:: What you have to do ::
Scan the listing below for the word "band", then copy each line that has it.

### Exercise material ###

Calculated properties

[AM05] BiSeI (Pnma) (remark: it relaxed far from the starting structure): calculated band gap = 1.5 eV; vs experimental value: band gap = 1.32 eV (SbSI type)
[PBE0] TiRh3 (Pm-3m): lattice constant a = 3.803 Å; vs experimental value: a = 3.822 Å (Cu3Au type)
[DFT (PBEsol)] beta-Ti3Au (Pm-3n): spin moment of Ti = 0.00 μB
[LAK] Y3Ga5O12 (Ia-3d): volume = 12 Å³/atom; vs experimental value: volume = 11.55 Å³/atom (diffraction)
[HSEsol] hexagonal Laves phase LaOs2: spin moment of Os = 0.19 μB
[r2SCAN0] Bi6Cu3S10I (Pnma): lattice constant a = 17.593 Å, lattice constant b = 3.991 Å, lattice constant c = 27.482 Å; vs experimental value: a = 17.476, b = 4.008, c = 27.391 Å (296 K, diffraction, on the paper's own axes)
[rVV10] 2H-WSe2: calculated least direct gap = 1.40 eV; vs experimental value: smallest direct gap = 1.69 eV (as the energy of the A exciton, extrapolated to 0 K, by reflectance contrast spectroscopy, on a flake 20 nm thick)
[r2SCAN meta-GGA] A15 V3Si (Pm-3n): energy of formation = -0.5 eV/atom; vs experimental value: formation enthalpy = -36.9 kcal/mol, or -0.4 eV/atom (298 K)
[r2SCAN meta-GGA] Ir2S3 (Pbcn): calculated least direct gap = 1.13 eV
[DFT-LDA] A15 Mo3Si: energy of formation = -0.4 eV/atom; vs experimental value: formation enthalpy = -122 kJ/mol (molten-electrolyte EMF)
[RPBE] SmScO3 (Pnma): bulk modulus = 148 GPa
[rVV10] Heusler Ru2TiSn (Fm-3m): lattice constant a = 6.336 Å
[BEEF-vdW] CsLaP4O12 (P2_1): volume = 17 Å³/atom; vs experimental value: volume = 16.23 Å³/atom (293 K, diffraction)
[rVV10] Ga4SnSe7 (Pc): calculated least direct gap = 1.43 eV; vs experimental value: band gap = 2.55 eV
[vdW-DF-cx] grossular (Ca3Al2Si3O12): bulk modulus = 163 GPa; vs experimental value: bulk modulus = 168 GPa (grossular, powder, static compression XRD)
[DFT (PBE)] K4Ge(P2S6)2 (C2/c): energy of formation = -0.7 eV/atom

###

:: Result for this exercise ::
[AM05] BiSeI (Pnma) (remark: it relaxed far from the starting structure): calculated band gap = 1.5 eV; vs experimental value: band gap = 1.32 eV (SbSI type)
[rVV10] Ga4SnSe7 (Pc): calculated least direct gap = 1.43 eV; vs experimental value: band gap = 2.55 eV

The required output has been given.